Interest rates squeeze Clark County builders, homeowners

Average interest rates higher than past two decades

By Sarah Wolf, Columbian staff writer
Published: November 8, 2023, 6:45pm

Rising interest rates nationwide have put pressure on local developers, squeezing those needing financing to build housing and capping how much they can charge for homes.

“It’s really hard to get projects that pencil — that make financial sense to start,” said Phil Wuest, president and chief development officer at developer Ginn Group.

“What we’ve seen is there’s an upper limit in what we can charge,” Wuest said, adding that a homebuyer’s “purchasing power has been eroded.”
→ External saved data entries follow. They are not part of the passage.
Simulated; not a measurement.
{"formula": "BaPtO3", "space_group": "P6_3mc", "property": "band gap", "method": {"name": "HSE06, without phonons or spin–orbit coupling, but for the values that name the coupling", "program": "dft", "known_error": "We have no test on such crystals, and in our tests on nine compounds of Pd, Pt or Ir without moments, none an oxide, fluoride or chloride, HSE06 missed the measured gap by 0.3 eV on average, either way."}, "notes": ["If this gap lies between the filled and the empty d levels of Pt, excitations within that shell can absorb light far below it.", "HSE06's band edges were sought on its k-mesh, at points where the ground state's bands lie at or near their edges, and where its own levels pointed to a narrower gap. So a place that symmetry doesn't fix is usually taken from those bands, and is only rough.", "The change that spin–orbit coupling makes to the gap is from HSE06 made self-consistent with it.", "Coordinates of k are in the reciprocal axes of the conventional cell."], "caution": "The crystal's structure or ground state is in some doubt; see the notes after the results.", "structure": {"cell": {"a": 5.703, "c": 5.557}, "sites": [["Ba", "2b", "1/3", "2/3", 0], ["Pt", "2a", 0, 0, 0.1271], ["O", "6c", 0.1502, 0.8498, 0.3757]], "relaxed_in": "r²SCAN", "starting_structure": "a calculated one from the Alexandria database"}, "values": {"band_gap_eV": 3.73, "gap_type": "indirect", "valence_top_at": "M", "conduction_bottom_at": "near k = (0.5, 0, 0.41)", "least_direct_gap_eV": 3.79, "least_direct_gap_at": "M", "band_gap_with_spin_orbit_eV": 3.57, "least_direct_gap_with_spin_orbit_eV": 3.61}, "ground_state": {"method": "r²SCAN", "program": "dft", "energy_above_hull_meV_per_atom": 23, "band_gap_eV": 2.4, "band_gap_with_spin_orbit_eV": 2.23, "magnetic_order": "none"}, "notes_on_the_results": {"notes": ["The remaining notes are on the crystal's structure and ground state.", "The crystal lies 23 meV per atom above another structure of this formula, one built by analogy with a form of BaMnO₃, in space group P6_3cm."]}, "run_times": {"this_property": ["HSE06 single point with band energies, 2 runs (10 atoms, bands at 3 k-points): 14 s (3×3×3 k-mesh) and 26 s (4×4×4 k-mesh) on 16 vCPUs.", "HSE06+SOC single point with band energies (10 atoms, 3×3×3 k-mesh, bands at 3 k-points): 2.7 min on 16 vCPUs (Intel Xeon).", "Together these used 54 vCPU-minutes."]}}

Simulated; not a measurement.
{"formula": "Sb2S3", "space_group": "P-1", "property": "point defect", "of": {"defect": "P on S's site", "site": ["S", "2i", 0.2777, 0.4308, 0.6141]}, "method": {"name": "r²SCAN+rVV10 supercell at one k-point, searched from several starting structures in PBEsol, corrected for its size, and set against HSE06's band edges", "program": "VASP 6.6.1, with our DFT code for the band edges and the permittivity, and pydefect 0.10.1 for the correction", "known_error": "Twenty-four acceptors' levels were 0.26 eV from measured ones on average, and mostly too deep; formation energies were 0.5 eV off for Schottky and Frenkel pairs, nearly all in halides, and a like calculation of neutral oxygen vacancies was 0.8 eV off."}, "notes": ["The remaining notes are on the crystal's structure and ground state.", "The gap in r²SCAN+rVV10 is typically 20 to 30% too narrow, by our tests."], "caution": "Some of these results are doubtful; see the notes after them.", "structure": {"cell": {"a": 6.211, "b": 8.804, "c": 10.501, "alpha": 100.19, "beta": 97.85, "gamma": 89.09}, "sites": [["Sb", "2i", 0.0624, 0.1378, 0.1507], ["Sb", "2i", 0.1632, 0.8184, 0.3454], ["Sb", "2i", 0.42, 0.6965, 0.6632], ["Sb", "2i", 0.3882, 0.3664, 0.8343], ["S", "2i", 0.0593, 0.0904, 0.3766], ["S", "2i", 0.0383, 0.27, 0.8752], ["S", "2i", 0.2321, 0.394, 0.2366], ["S", "2i", 0.2777, 0.4308, 0.6141], ["S", "2i", 0.3106, 0.7678, 0.8841], ["S", "2i", 0.4879, 0.892, 0.2608]], "relaxed_in": "r²SCAN+rVV10", "starting_structure": "a guess, made by putting other elements into another crystal's structure, and relaxing or resizing it with learned potentials"}, "values": {"host_band_gap_eV": 2.44, "stable_charges": [1, -1], "transition_levels": [{"charges": "+1/-1", "above_valence_band_eV": 1.09, "below_conduction_band_eV": 1.35}], "formation_energy_with_fermi_level_at_valence_band_top_eV": {"+1": 0.28, "0": 1.49, "-1": 2.46}, "formation_energy_with_fermi_level_in_mid_gap_eV": 1.24, "growth_for_these_energies": {"favours_the_defect": "most", "chemical_potentials_from_elements_at_0_K_eV": {"P": -0.1, "S": -0.44}, "in_equilibrium_with": ["solid SbS (structure by analogy)", "solid SbPS₄ from the Materials Project"]}, "capture_of_a_carrier": {"charge_before": 0, "captures": "electron", "zero_phonon_line_eV": 1.46, "relaxation_energy_eV": 0.52, "mean_phonon_energy_meV": 20, "huang_rhys_factor": null, "classical_barrier_to_nonradiative_capture_eV": 0.43, "emission_peak_if_radiative_eV": 0.94, "emission_width_at_300_K_eV": 0.4}}, "ground_state": {"method": "r²SCAN+rVV10", "program": "our DFT code", "energy_above_hull_meV_per_atom": 39, "magnetic_order": "none"}, "notes_on_the_results": {"notes": ["Charges from +1 to −1 were calculated, in a supercell of 60 atoms whose images lie 10.9 Å apart. There, at one mean-value k-point, away from Γ, VASP relaxed eleven defect structures with PBEsol, and then, with r²SCAN+rVV10, the best at each charge that the defect held. A relaxation stops, often at its first step in the second functional, once it is predicted to gain under 4 meV more in the first or 8 meV in the second, and that gain is counted. One that runs out of steps may have up to 50 meV left. The size correction (after Kumagai and Oba) uses a static permittivity of 8.0 to 12.2 by axis. Of three sites it is on the one that is lowest at a charge of −1, by 0.12 and 0.24 eV in PBEsol. Its other charges were started only there, and on another site its levels may differ. Of the six sites that S has, only three were calculated.", "Aligned by the mean electrostatic potential, HSE06's valence-band top lies 0.32 eV below r²SCAN+rVV10's, and its conduction-band bottom 0.18 eV above r²SCAN+rVV10's, whose gap is 1.94 eV with the supercell's settings. These values leave out spin–orbit coupling, which narrows the ground state's gap by 0.03 eV. Unless it is said below, a deep level stays put while those edges move, so its depth changes by that edge's shift.", "The level (+1/−1) takes more than one electron at once (negative U), and there the charge 0 lies 0.11 eV higher.", "At a charge of −1, it has 3 Sb at 2.53 to 2.68 Å, where S had 2 Sb at 2.47 Å, and lies 0.3 Å off the site, and one Sb atom has moved 0.9 Å towards the defect's site. At a charge of +1, it has 1 S at 2.17 Å and 1 Sb at 2.53 Å, where S had 2 Sb at 2.47 Å (of which 1 Sb is now 2.67 Å away), and lies 0.4 Å off the site, and one S atom has moved 1.1 Å towards the defect's site.", "At a charge of 0 the defect can capture an electron from the conduction-band bottom, which frees 1.46 eV. The atoms then move, by 12.7 amu^½ Å in mass-weighted distance, and give 0.52 eV to phonons, so the emission peaks at 0.94 eV. Of that relaxation, 0.13 eV is the correction for the cell's size, mostly for the ions' polarisation beyond it. The motion and its forces are only those within the cell. By the forces that set off that motion, the phonons' mean energy is 20 meV, and so the Huang–Rhys factor is 26. That makes the band 0.24 eV wide at half its height in the cold, and 0.40 eV at 300 K. The two states' parabolas cross 0.43 eV up, which is the classical barrier to capture without light. Any error in HSE06's gap passes into these energies. This capture is at the level (0/−1), 0.98 eV above the valence-band top and 1.46 eV below the conduction-band bottom. That isn't among the levels above, since the state at a charge of 0 misses being stable by 0.11 eV where it comes nearest. In that state, with one unpaired electron and 64% of the atoms' spin on one P, it has 2 Sb at 2.56 Å, where S had 2 Sb at 2.47 Å. Stiff modes rule the phonons' mean energy, and far softer ones the atoms' motion, so that Huang–Rhys factor can't be trusted. In our tests in GaN, this method's emission peaks were 0.15 to 0.9 eV too low.", "Only the nearest neighbours are listed, so longer bonds may be left out. HSE06 often makes so wide a gap too narrow, by a few tenths of an eV or, in the widest, by over 2 eV, so levels may lie further from one edge or both than is given, and one just inside the true gap may be missed. The edges' error also passes into the formation energies of charged states, and of those with a shallow or localised carrier.", "The remaining notes are on the crystal's structure and ground state.", "The crystal lies 39 meV per atom above another structure of this formula, one from the Materials Project in space group Pnma, whose strongest bonds, judged by their lengths, form chains."]}, "run_times": {"this_property": ["Our DFT code, r²SCAN single point (20 atoms, 24 k-points): 18 s on 4 vCPUs (AMD EPYC).", "Our DFT code, r²SCAN single point (20 atoms, 72 k-points): 14 s on 16 vCPUs (AMD EPYC).", "Our DFT code, r²SCAN single point with band energies, 3 runs (20 atoms, 24 k-points): from 9 s (bands at 15 k-points) to 14 s (bands at 45 k-points) on 16 vCPUs (AMD EPYC), summing to 36 s.", "Our DFT code, HSE06 single point with band energies (20 atoms, 24 k-points, bands at 4 k-points): 4.2 min on 32 vCPUs (AMD EPYC).", "Our DFT code, r²SCAN single point with band energies (20 atoms, 40 k-points, bands at 4 k-points): 11 s on 16 vCPUs (AMD EPYC).", "Our DFT code, r²SCAN DFPT Γ-point phonons, permittivity and Born charges with their ground state (20 atoms, 36 k-points, further k-points of its own for the field's response): 2.2 min on 16 vCPUs (AMD EPYC).", "pydefect, finite-size charge corrections, 12 runs: 2 to 3 s each on 4 vCPUs, summing to 31 s.", "Its runs, timed or not, include those on the perfect crystal, and any on an element, but not those behind its hull of competing phases."]}}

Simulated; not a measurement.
{"formula": "Sb2OTe2", "space_group": "C2/m", "property": "refractive index and optical absorption", "method": {"name": "r²SCAN with spin–orbit coupling, by independent particles, with the shift that would give HSE06's gap without the coupling, and without excitons, local fields or phonons", "program": "dft", "known_error": "In our tests it missed 15 measured gaps of compounds of Tl, Pb or Bi by 0.4 eV on average, mostly too low, and eight refractive indices were 4% too high."}, "notes": ["Each transition is smeared by 0.1 eV, which limits how well an onset is placed.", "Local fields would lower the index and the absorption most for light polarised perpendicular to its layers. In our tests on four layered semiconductors, that index less the one within the layers was 0.2 to 0.6 too high, so a large birefringence may be half the real one, and a small one many times too small or of the wrong sign.", "The remaining notes are on the crystal's structure and ground state.", "The ground state's two gaps alone don't show whether spin–orbit coupling has inverted the bands.", "Without spin–orbit coupling, a narrow gap in r²SCAN+rVV10 of a compound of Sb, Te, Hg or Tl can be too wide as well as too narrow."], "values": {"refractive_index_at_long_wavelengths": 4.06, "electronic_permittivity": 16.5, "refractive_index_at_589_nm": 4.91, "refractive_index_at_589_nm_by_polarisation": {"at 5° from a": 4.27, "along b": 5.28, "nearly perpendicular to the ab plane": 5.2}, "birefringence_at_long_wavelengths": 0.316, "birefringence_at_589_nm": 1.014, "abbe_number": null, "onset_of_direct_absorption_at_1_per_μm_eV": 0.55, "onset_above_band_gap_eV": 0.17, "onset_of_direct_absorption_at_10_per_μm_eV": 1.68, "direct_absorption_at_589_nm_per_μm": 31, "efficiency_of_an_ideal_solar_cell_0.5_μm_thick_by_direct_absorption_percent": 8.1}, "structure": {"cell": {"a": 12.039, "b": 4.227, "c": 11.207, "beta": 103.61}, "sites": [["Sb", "4i", 0.1138, 0, 0.3781], ["Sb", "4i", 0.2087, 0, 0.8801], ["O", "4i", 0.2591, 0, 0.0641], ["Te", "4i", 0.351, 0, 0.4078], ["Te", "4i", 0.4268, 0, 0.8213]], "relaxed_in": "r²SCAN+rVV10", "starting_structure": "a guess, made by putting other elements into another crystal's structure, and relaxing or resizing it with learned potentials"}, "ground_state": {"method": "r²SCAN+rVV10", "program": "dft", "energy_above_hull_meV_per_atom": 50, "magnetic_order": "none"}, "notes_on_the_results": {"notes": ["Every transition is moved up by 0.19 eV, which without the coupling would make the least direct gap 0.50 eV, as in HSE06. The coupling narrows r²SCAN's least direct gap by 0.03 eV, to 0.28 eV, which the shift makes 0.46 eV. It narrows r²SCAN's band gap by 0.03 eV, and the same change turns the 0.41 eV in HSE06 into 0.38 eV.", "The polarisations' onsets lie close together: their spread, from where one reaches 1 per μm to where all do, is 0.06 eV.", "Up to 7 eV, the mean ε₂, smoothed by 0.1 eV, has a peak of 24 at 3.0 eV.", "Light of 589 nm lies above the direct gap, so the index there is the real part of a complex one, which we haven't tested and which can change fast with the wavelength. The mean index doesn't rise from 656 nm to 486, where it is 4.89 and 4.73, so it has no Abbe number.", "Sunlight (AM1.5G) offers 67.2 mA/cm² above the band gap of 0.38 eV, of which a film 500 nm thick on a mirror, with no reflection at its front, absorbs 63.8 by direct transitions. With only the radiative loss of a perfect absorber with that gap, a film's efficiency would be 8.1%.", "Without the coupling, by the same functional and shift, absorption would reach 1 per μm at 0.62 eV, which is 0.21 eV above its band gap of 0.41 eV; the spread between polarisations would be 0.24 eV; at 589 nm the absorption would be 31 per μm and the index 5.05; a film's efficiency would be 8.9%.", "The onsets share the error of HSE06's gap. In our tests on 27 semiconductors to which it gave under 1 eV, HSE06 missed the measured gap by 0.2 eV on average."]}, "run_times": {"this_property": ["r²SCAN single point, 2 runs (10 atoms): 10 s (36 k-points) and 22 s (150 k-points) on 4 vCPUs (AMD EPYC).", "r²SCAN single point with band energies, 2 runs (10 atoms, 96 k-points): 9 s (bands at 51 k-points) and 17 s (bands at 159 k-points) on 16 vCPUs (AMD EPYC).", "HSE06 single point with band energies, 4 runs (10 atoms, 81 k-points): from 24 s (bands at 1 k-point) to 38 s (bands at 9 k-points) on 16 vCPUs (AMD EPYC), summing to 2.1 min.", "r²SCAN+SOC single point with band energies (10 atoms, 81 k-points, with a search for the band edges over many further k-points): 25 s on 16 vCPUs (AMD EPYC).", "r²SCAN+SOC ground state and band symmetries (10 atoms, 144 k-points): 97 s on 16 vCPUs (AMD EPYC).", "r²SCAN+SOC single point with independent-particle optics (10 atoms, 150 k-points, 1,200-point k-mesh for the optics, 236 bands): 5.8 min on 16 vCPUs (AMD EPYC).", "r²SCAN single point with independent-particle optics (10 atoms, 150 k-points, 1,200-point k-mesh for the optics, 118 bands): 51 s on 16 vCPUs (AMD EPYC).", "r²SCAN single point with independent-particle optics (10 atoms, 120 k-points, 60-point k-mesh for the optics, 118 bands, k·p interpolation between the k-points): 71 s on 4 vCPUs (AMD EPYC).", "Together these used 3.1 vCPU-hours."]}}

seed, found a lower form, by over 0.02 J/m², in 4 of 34 films with an ending or moved ions that keep their phase. The largest gain was 0.09 J/m², or 8% of their mean surface energy."}], "members": [{"member": "nothing", "note": "Its faces have over 11 μC/cm² of uncancelled charge.", "r²SCAN+rVV10": 56.0}, {"member": "1 × (Cl⁻ added on the polarisation's positive face and H⁺ added on its negative one)", "r²SCAN+rVV10": 110.0}, {"member": "1 × (F⁻ added on the polarisation's positive face and H⁺ added on its negative one)", "r²SCAN+rVV10": 114.0}, {"member": "1 × (F⁻ added on the polarisation's positive face and O replaced by F on its negative one)", "r²SCAN+rVV10": 110.0}, {"member": "1 × (NH2⁻ added on the polarisation's positive face and H⁺ added on its negative one)", "r²SCAN+rVV10": 111.0}, {"member": "1 × (O replaced by N on the polarisation's positive face and H⁺ added on its negative one)", "r²SCAN+rVV10": 103.0}, {"member": "1 × (O replaced by N on the polarisation's positive face and O replaced by F on its negative one)", "r²SCAN+rVV10": 99.0}, {"member": "1 × (OH⁻ added on the polarisation's positive face and H⁺ added on its negative one)", "r²SCAN+rVV10": 113.0}, {"member": "1 × (O²⁻ added on the polarisation's positive face and O²⁻ taken off on its negative one)", "note": "A film that fails our marks for this phase is 0.22 J/m² lower in r²SCAN+rVV10. Its faces have over 11 μC/cm² of uncancelled charge. Any faces with which it leaves its phase are passed over, so its faces needn't be those that it has at other thicknesses.", "r²SCAN+rVV10": 157.0}, {"member": "2 × (F⁻ added on the polarisation's positive face and O replaced by F on its negative one)", "note": "A film that fails our marks for this phase is 0.09 J/m² lower in r²SCAN+rVV10. Its faces have over 11 μC/cm² of uncancelled charge.", "r²SCAN+rVV10": 182.0}, {"member": "2 × (OH⁻ added on the polarisation's positive face and H⁺ added on its negative one)", "note": "A film that fails our marks for this phase is 0.15 J/m² lower in r²SCAN+rVV10. Its faces have over 11 μC/cm² of uncancelled charge. Any faces with which it leaves its phase are passed over, so its faces needn't be those that it has at other thicknesses.", "r²SCAN+rVV10": 192.0}]}, {"quantity": "the film's energy over the compound's usual crystal, against free HF and H2O at 0 K, in meV per cation", "methods_and_checks": ["Single points, in VASP unless another code is named, on r²SCAN+rVV10 structures that the learned potential PET-MAD searched, at 0 K with static nuclei. One-shot HSE06 is HSE06's energy and levels on r²SCAN+rVV10's orbitals, without self-consistency. It hasn't been checked against measurements. A search with twice the effort, from another seed, found a lower form, by over 0.02 J/m², in 4 of 34 films with an ending or moved ions that keep their phase. The largest gain was 0.09 J/m², or 8% of their mean surface energy."], "members": [{"member": "1 × (F⁻ added on the polarisation's positive face and O replaced by F on its negative one)", "r²SCAN+rVV10": 404.5, "r²SCAN": 353.5, "PBEsol": 341.8, "LDA": 388.8, "one-shot HSE06": 343.8, "HSE06": 343.2}, {"member": "2 × (F⁻ added on the polarisation's positive face and O replaced by F on its negative one)", "note": "A film that fails our marks for this phase is 0.09 J/m² lower in r²SCAN+rVV10. Its faces have over 11 μC/cm² of uncancelled charge.", "r²SCAN+rVV10": 301.6, "r²SCAN": 260.6, "PBEsol": 260.8, "LDA": 282.9, "one-shot HSE06": 275.1, "HSE06": 274.7}], "agreement": {"margin": 3.0, "all methods": {"on_each_member's_sign": {"agree": 2, "disagree": 0}, "on_each_pair's_order": {"agree": 1, "disagree": 0}}, "r²SCAN against r²SCAN+rVV10": {"on_each_member's_sign": {"agree": 2, "disagree": 0}, "on_each_pair's_order": {"agree": 1, "disagree": 0}, "mean_difference": -46.0, "mean_absolute_difference_as_percent_of_the_mean_size": 13.0, "mean_absolute_difference_in_changes_between_members_as_percent_of_their_mean_size": 9.7}, "PBEsol against r²SCAN+rVV10": {"on_each_member's_sign": {"agree": 2, "disagree": 0}, "on_each_pair's_order": {"agree": 1, "disagree": 0}, "mean_difference": -51.8, "mean_absolute_difference_as_percent_of_the_mean_size": 14.7, "mean_absolute_difference_in_changes_between_members_as_percent_of_their_mean_size": 21.3}, "LDA against r²SCAN+rVV10": {"on_each_member's_sign": {"agree": 2, "disagree": 0}, "on_each_pair's_order": {"agree": 1, "disagree": 0}, "mean_difference": -17.2, "mean_absolute_difference_as_percent_of_the_mean_size": 4.9, "mean_absolute_difference_in_changes_between_members_as_percent_of_their_mean_size": 2.9}, "one-shot HSE06 against r²SCAN+rVV10": {"on_each_member's_sign": {"agree": 2, "disagree": 0}, "on_each_pair's_order": {"agree": 1, "disagree": 0}, "mean_difference": -43.6, "mean_absolute_difference_as_percent_of_the_mean_size": 12.3, "mean_absolute_difference_in_changes_between_members_as_percent_of_their_mean_size": 33.2}, "HSE06 against r²SCAN+rVV10": {"on_each_member's_sign": {"agree": 2, "disagree": 0}, "on_each_pair's_order": {"agree": 1, "disagree": 0}, "mean_difference": -44.1, "mean_absolute_difference_as_percent_of_the_mean_size": 12.5, "mean_absolute_difference_in_changes_between_members_as_percent_of_their_mean_size": 33.4}}}, {"quantity": "the energy of the change from the bare film, against free HF and H2O at 0 K, in eV for each pair of charges", "methods_and_checks": ["Single points, in VASP unless another code is named, on r²SCAN+rVV10 structures that the learned potential PET-MAD searched, at 0 K with static nuclei. One-shot HSE06 is HSE06's energy and levels on r²SCAN+rVV10's orbitals, without self-consistency. It hasn't been checked against measurements. A search with twice the effort, from another seed, found a lower form, by over 0.02 J/m², in 4 of 34 films with an ending or moved ions that keep their phase. The largest gain was 0.09 J/m², or 8% of their mean surface energy."], "members": [{"member": "1 × (F⁻ added on the polarisation's positive face and O replaced by F on its negative one)", "r²SCAN+rVV10": -4.286, "r²SCAN": -4.182, "PBEsol": -3.831, "LDA": -3.916, "one-shot HSE06": -3.841, "HSE06": -3.822}, {"member": "2 × (F⁻ added on the polarisation's positive face and O replaced by F on its negative one)", "note": "A film that fails our marks for this phase is 0.09 J/m² lower in r²SCAN+rVV10. Its faces have over 11 μC/cm² of uncancelled charge.", "r²SCAN+rVV10": -2.966, "r²SCAN": -2.834, "PBEsol": -2.563, "LDA": -2.806, "one-shot HSE06": -2.47, "HSE06": -2.459}], "agreement": {"margin": 0.03, "all methods": {"on_each_member's_sign": {"agree": 2, "disagree": 0}, "on_each_pair's_order": {"agree": 1, "disagree": 0}}, "r²SCAN against r²SCAN+rVV10": {"on_each_member's_sign": {"agree": 2, "disagree": 0}, "on_each_pair's_order": {"agree": 1, "disagree": 0}, "mean_difference": 0.118, "mean_absolute_difference_as_percent_of_the_mean_size": 3.3, "mean_absolute_difference_in_changes_between_members_as_percent_of_their_mean_size": 2.1}, "PBEsol against r²SCAN+rVV10": {"on_each_member's_sign": {"agree": 2, "disagree": 0}, "on_each_pair's_order": {"agree": 1, "disagree": 0}, "mean_difference": 0.429, "mean_absolute_difference_as_percent_of_the_mean_size": 11.8, "mean_absolute_difference_in_changes_between_members_as_percent_of_their_mean_size": 3.9}, "LDA against r²SCAN+rVV10": {"on_each_member's_sign": {"agree": 2, "disagree": 0}, "on_each_pair's_order": {"agree": 1, "disagree": 0}, "mean_difference": 0.265, "mean_absolute_difference_as_percent_of_the_mean_size": 7.3, "mean_absolute_difference_in_changes_between_members_as_percent_of_their_mean_size": 15.9}, "one-shot HSE06 against r²SCAN+rVV10": {"on_each_member's_sign": {"agree": 2, "disagree": 0}, "on_each_pair's_order": {"agree": 1, "disagree": 0}, "mean_difference": 0.47, "mean_absolute_difference_as_percent_of_the_mean_size": 13.0, "mean_absolute_difference_in_changes_between_members_as_percent_of_their_mean_size": 3.9}, "HSE06 against r²SCAN+rVV10": {"on_each_member's_sign": {"agree": 2, "disagree": 0}, "on_each_pair's_order": {"agree": 1, "disagree": 0}, "mean_difference": 0.485, "mean_absolute_difference_as_percent_of_the_mean_size": 13.4, "mean_absolute_difference_in_changes_between_members_as_percent_of_their_mean_size": 3.3}}}, {"quantity": "the film's energy over the compound's usual crystal, against free H2O at 0 K, in meV per cation", "methods_and_checks": ["Single points, in VASP unless another code is named, on r²SCAN+rVV10 structures that the learned potential PET-MAD searched, at 0 K with static nuclei. One-shot HSE06 is HSE06's energy and levels on r²SCAN+rVV10's orbitals, without self-consistency. It hasn't been checked against measurements. A search with twice the effort, from another seed, found a lower form, by over 0.02 J/m², in 4 of 34 films with an ending or moved ions that keep their phase. The largest gain was 0.09 J/m², or 8% of their mean surface energy."], "members": [{"member": "1 × (OH⁻ added on the polarisation's positive face and H⁺ added on its negative one)", "r²SCAN+rVV10": 459.3, "r²SCAN": 416.0, "PBEsol": 397.4, "LDA": 432.5, "one-shot HSE06": 410.1, "HSE06": 409.3}, {"member": "2 × (OH⁻ added on the polarisation's positive face and H⁺ added on its negative one)", "note": "A film that fails our marks for this phase is 0.15 J/m² lower in r²SCAN+rVV10. Its faces have over 11 μC/cm² of uncancelled charge. Any faces with which it leaves its phase are passed over, so its faces needn't be those that it has at other thicknesses.", "r²SCAN+rVV10": 417.9, "r²SCAN": 386.5, "PBEsol": 361.7, "LDA": 372.7, "one-shot HSE06": 394.1}], "agreement": {"margin": 3.0, "all methods": {"on_each_member's_sign": {"agree": 2, "disagree": 0}, "on_each_pair's_order": {"agree": 1, "disagree": 0}}, "r²SCAN against r²SCAN+rVV10": {"on_each_member's_sign": {"agree": 2, "disagree": 0}, "on_each_pair's_order": {"agree": 1, "disagree": 0}, "mean_difference": -37.3, "mean_absolute_difference_as_percent_of_the_mean_size": 8.5, "mean_absolute_difference_in_changes_between_members_as_percent_of_their_mean_size": 28.7}, "PBEsol against r²SCAN+rVV10": {"on_each_member's_sign": {"agree": 2, "disagree": 0}, "on_each_pair's_order": {"agree": 1, "disagree": 0}, "mean_difference": -59.1, "mean_absolute_difference_as_percent_of_the_mean_size": 13.5, "mean_absolute_difference_in_changes_between_members_as_percent_of_their_mean_size": 13.8}, "LDA against r²SCAN+rVV10": {"on_each_member's_sign": {"agree": 2, "disagree": 0}, "on_each_pair's_order": {"agree": 1, "disagree": 0}, "mean_difference": -36.0, "mean_absolute_difference_as_percent_of_the_mean_size": 8.2, "mean_absolute_difference_in_changes_between_members_as_percent_of_their_mean_size": 44.4}, "one-shot HSE06 against r²SCAN+rVV10": {"on_each_member's_sign": {"agree": 2, "disagree": 0}, "on_each_pair's_order": {"agree": 1, "disagree": 0}, "mean_difference": -36.5, "mean_absolute_difference_as_percent_of_the_mean_size": 8.3, "mean_absolute_difference_in_changes_between_members_as_percent_of_their_mean_size": 61.4}}}, {"quantity": "the energy of the change from the bare film, against free H2O at 0 K, in eV for each pair of charges", "methods_and_checks": ["Single points, in VASP unless another code is named, on r²SCAN+rVV10 structures that the learned potential PET-MAD searched, at 0 K with static nuclei. One-shot HSE06 is HSE06's energy and levels on r²SCAN+rVV10's orbitals, without self-consistency. It hasn't been checked against measurements. A search with twice the effort, from another seed, found a lower form, by over 0.02 J/m², in 4 of 34 films with an ending or moved ions that keep their phase. The largest gain was 0.09 J/m², or 8% of their mean surface energy."], "members": [{"member": "1 × (OH⁻ added on the polarisation's positive face and H⁺ added on its negative one)", "r²SCAN+rVV10": -3.41, "r²SCAN": -3.181,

Still, the developer’s costs have risen with inflation. And as interest rates have increased, banks are offering tougher loan terms, impacting the volume of a project.

“It is a very challenging environment to get new development projects underwritten and approved,” Wuest said.

“The upshot can’t really be seen today,” he said. “The real impact will be in 2025-2027 when the lull in new project starts today will result in a dearth of new supply hitting the market in those years. That will exacerbate the existing supply deficit.”

Interest rates are higher than they’ve been in about two decades, said Noah Blanton, president of direct operations in Oregon for WFG National Title. His company closes about four out of every 10 home sales in Clark County. He also does economic forecasting for the local Building Industry Association.

Rising interest rates means that homeowners are not eager to put their homes on the market and take on a new, higher interest loan.

As of Wednesday, the average 30-year interest rate is 7.76 percent, according to the St. Louis Federal Reserve. This same week two years ago, the average rate was 2.98 percent.

“You can see the disincentive,” Blanton said.

With that low housing inventory, new construction makes up a larger proportion of home sales. And there’s less competition in the housing market.

Blanton expects higher interest rates to also impact the development of multi-family projects in the area.

Still, Blanton said that developers haven’t overbuilt or overdeveloped here. There’s still demand for housing, and prices have remained relatively stable given how much interest rates have risen.

National developers often don’t need to take out financing for projects and thus aren’t facing the same challenges as local developers.

The picture, he said, is much different from the housing crisis in 2008.

All of this paints a decent picture for demand for developers, Blanton said. Though, he does expect interest rates to impact the development of more multi-family projects.

But Blanton recognizes the incentive problems for local developers.

“If they can’t build and take risks at the current level of interest rates, that’s legitimate,” Blanton said.